Barred owls are common here in New York and are part of the natural order of things, especially early in the morning when turkeys are safely perched in trees. Many hunters make excellent barred owl calls by using nothing but their own voices, while others rely on commercially made calls, some of which sound better than the real owl. I’ve always used a commercially made owl call because I’m never sure what will come out of my mouth in the early morning hours before the crack of dawn.
The “Who cooks for you, who cooks for you all?” call of the barred owl is just easier to make when using a commercially made call and I find the call of the barred owl to be a more efficient turkey locator than calls mimicking other creatures, such as crows.
Back in the 1970s I had a commercially made metal owl hooter that looked like it was fabricated from an old juice can. I don’t know where I got it or who made it but it was by far the best owl hooter I’ve ever used. It was easy to use, had great volume and, more importantly, I almost never failed to get a roosted turkey to answer that call. Unfortunately, I no longer have it.
One morning I shot a nice gobbler and unloaded my gun. As I did so, the tom suddenly started flopping in the leaves and I ran to recover him. Unfortunately, as I ran toward the downed bird, a strand of old barbed wire fence wire buried under the leaves caught me by surprise and down I went. In my attempt to avoid injury, I twisted my body so I landed on my side and back. I was unhurt but I can’t say the same about my prized metal owl call. It was crushed.
No problem I thought. I got the bird and could replace the call with one like I just demolished. But that proved to be impossible. I went to every sporting goods store in our area looking for the same metal call as the one I destroyed but that was not to be.
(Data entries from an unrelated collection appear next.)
- thiophene adsorbed on Si(100)-(2×1), with one H on each dimer atom, coverage 0.85 per nm², intact: ωB97M-V//r2SCAN+rVV10 (remark: not checked against measurements) adsorbate binding energy E_b (more negative = stronger binding) -0.38 eV
- orthorhombic Si1 Ti1 [Pnma, #62], Si_{Ti}: PBEsol + dilute-defect thermodynamics (remark: not checked against measurements) apparent defect formation energy at 300 °C, stoichiometric composition 3.36 eV, apparent activation energy of defect formation at 300 °C for a 0.2 at.% Si excess 0.00 eV, apparent activation energy of defect formation at 300 °C for a 0.2 at.% Ti excess 6.70 eV
- Nb/N co-doped o-HfO2 (nonpolar Pbcn, Nb on 3.12% of cation sites, N on 1.56% of anion sites), stress-free, one quasi-random Hf31NbO63N cell: DFT (r2SCAN) (remark: not checked against measurements) energy relative to the polar o-phase (Pca2_1) 14.7 meV per formula unit
- atomic F adsorbed on Al-terminated RuAl(100): rev-vdW-DF2 adsorption-induced change in zero-point energy 0.05 eV, adsorbate net charge from Bader charge analysis -0.92 e, adsorbate-induced work function change, one adsorbate per 1.07 nm² 0.58 eV, ω_max of the adsorbate (harmonic) 540 1/cm
- Y-doped wurtzite AlN with Y on 8.33% of cation sites, stress-free, one quasi-random Al44Y4N48 cell: DFT (r2SCAN) (remark: the same calculation in r2SCAN+rVV10 missed its lab check) optical dielectric constant normal to the c-axis 4.44, high-frequency dielectric constant parallel to the c axis 4.61
- amorphous ternary oxide containing indium and gallium in a mole ratio of 1 to 1, O atom (bonded to 1 In and 2 Ga; 3.40 Å from the defect) at an O vacancy (charge +2; the missing O was bonded to 2 In and 1 Ga; nearest metals In at 2.2 Å, In at 2.4 Å, Ga at 2.8 Å, Ga at 3.1 Å and Ga at 3.4 Å): HSE06 on r2SCAN geometries (remark: such values missed their lab check; a learned potential made the glass; includes a lasting rearrangement of the glass) C_Q(¹⁷O) 4.05 MHz
- beta-Si3N4 [P63/m, #176], O_{i}–O_{i}, charge 0, C1 symmetry, local vibrational mode: the 2nd highest of 2 found about its light atoms, in a phonon gap: DFT (r2SCAN) (remark: further local modes may be missing; may lie within the host's longitudinal optical band) mode kinetic energy fraction on the defect N 0.32, kinetic energy distribution (KED) fraction for one silicon atom 1.58 Å from the defect's oxygen 0.22, normalised kinetic energy distribution (KED) weight in the mode for a neighbouring N atom 1.24 Å away from the defect's N 0.21, vibration angle of the defect's N atom with respect to the c-axis 76 degrees
- (Sc, H) co-doped rutile TiO2 (2 Ti-site Sc and 2 interstitial H in 8 f.u.), lowest arrangement found, stress-free, space group P1, the ideal rutile cell's axes a ≤ b, single domain at 0 K and fixed strain: r2SCAN+rVV10 with PBEsol's Born charges and ε∞ (remark: this method missed its lab check; undoped rutile TiO2 comes out much too soft) lowest principal static k-value 38.2, second-largest eigenvalue of the total (electronic + ionic) dielectric tensor 40.2, static dielectric constant ε_s (largest principal component) 47.5
- (2×2)-O_hcp/Ru(0001) at θ_O = 0.25, surface O atom (bonded to 3 Ru, and to Hf of the adsorbate; 0.2 Å above the adsorbate-free surface's top heavy atom) beside intact adsorbed HfCl4, coverage 0.99 per nm²: RPBE ΔSCF on r2SCAN+rVV10 geometries (remark: its lab check passed, but had no case like this) O 1s core-level binding energy relative to E_F (calibrated against one experimental peak) 530.82 eV
- gas-phase reaction vtms → SiH(CH3)3 + C2H2, vtms: vinyltrimethylsilane, SiC5H12: rev-vdW-DF2//PBE0-D3(BJ) (remark: the same calculation in ωB97M-V missed its lab check on main-group barriers) activation enthalpy at 298 K (one step) 340.8 kJ/mol
- wurtzite AlN [P63mc], O on N's site next to interstitial H, charge +1, spin 1/2, about Cs symmetry, nucleus: Al with 3 N at 1.87 to 1.89 Å, 1 H at 1.96 Å and 1 O at 1.98 Å, 1.96 Å from the atom with the most spin, mean of 2 alike: PBEsol on HSE06 geometries (remark: this charge is never the stable one; the isotropic part lacks core polarization) ²⁷Al isotropic hyperfine coupling constant -13.1 MHz, ²⁷Al anisotropic hyperfine constant b (A∥ = a + 2b) 2.18 MHz
- amorphous InGaZnO4, Zn atom (bonded to 4 O at 1.92 to 2.12 Å), defect-free, quenched sample 5: DFT (r2SCAN) (remark: such values missed their lab check; a learned potential made the glass) C_Q(⁶⁷Zn) 22.3 MHz, quadrupole asymmetry parameter η 0.62
- bare W(110) against amorphous Si3N4 having 4.3 NH2 and 4.3 NH sites per nm², initial uptake of Mo(CO)6 after the inhibitor butyltrihydroxysilane (100 Pa; a layer with a one-molecule gap in each cell wherever it stays), precursor at 10 Pa: transition-state theory on optB88-vdW//r2SCAN+rVV10 (no better than guessing on published processes) (remark: r2SCAN+rVV10 missed its lab check on sticking probabilities; first steps on ideal surfaces, not a film's selectivity; one patch of a glass that a learned potential made; the limits are for a further step that takes 1 s or no time; the slab has a lower form; this approach missed its lab check on selectivity; uptake on Si3N4 may be too high; uptake on W(110) is rough) lower bound on the orders of magnitude by which uptake is faster on W(110) than on Si3N4 at 150 °C -22.6, lower bound on the orders of magnitude by which uptake is faster on W(110) than on Si3N4 at 250 °C -18.6, lower bound on the orders of magnitude by which uptake is faster on W(110) than on Si3N4 at 350 °C -15.9, upper limit of log10(R_W(110)/R_Si3N4) for uptake at 150 °C -20.0, upper limit of log10(R_W(110)/R_Si3N4) for uptake at 250 °C -16.5, upper limit of log10(R_W(110)/R_Si3N4) for uptake at 350 °C -14.1
- GaN in the flat-layer P6_3/mmc-type hexagonal structure (planarity imposed), 41.7% of cation sites occupied by Sc, clamped to the wurtzite phase's (0001) plane at -3% biaxial strain, one quasi-random Ga28Sc20N48 cell: HSE06 on r2SCAN+rVV10 geometries (remark: not checked against measurements) ΔE_v (E_v minus that of the wurtzite film, anion-referenced) 0.63 eV, CBM relative to the wurtzite film's CBM (anion-aligned) 0.00 eV
- Mo(110), with half a layer of O in threefold hollows (2×1), surface O atom (bonded to 3 Mo, and to Zr of the adsorbate; 0.1 Å above the adsorbate-free surface's top heavy atom; one of 2 alike) beside intact adsorbed Zr(NMe2)4, coverage 0.89 per nm²: RPBE ΔSCF on r2SCAN+rVV10 geometries (remark: its lab check passed, but had no case like this; partly dissociated, with a bond stretched by over 18%) O 1s core-level binding energy relative to E_F (calibrated against one experimental peak) 530.71 eV
- amorphous SiO2 film surface with an areal OH density of 4.1/nm², reaction O-H* + HfCp(OMe)3 → O-Hf(C5H5)(OMe)2* + MeOH (HfCp(OMe)3 = (cyclopentadienyl)trimethoxohafnium) at a full inhibitor layer of (dimethylamino)trimethylsilane (bound by SiMe3(NMe2) + H* → SiC3H9* + C2H7N; 2.8 per nm²), 1.45 nm² cell, gas at 10 Pa: transition-state theory on rev-vdW-DF2//r2SCAN+rVV10 (remark: not checked against measurements; one patch of a glass that a learned potential made; the slab has a lower form; with estimated vibrations) log10 of the net rate per site in s⁻¹ at 150 °C, ignoring competing reactions -18.2, log10 of the net rate per site in s⁻¹ at 250 °C, ignoring competing reactions -16.1, log10 of the net rate per site in s⁻¹ at 350 °C, ignoring competing reactions -14.7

Nobody carried one exactly like the one I had. As my luck would have it, whoever made that call was either dead or out of business.
Today, I have at least a half dozen owl hooters and they work to some degree, but I’ve never had the success of getting a turkey to gobble on the roost as I did with that metal juice can. Rest assured, if I ever find a call like that again, you can bet the ranch I’m buying two.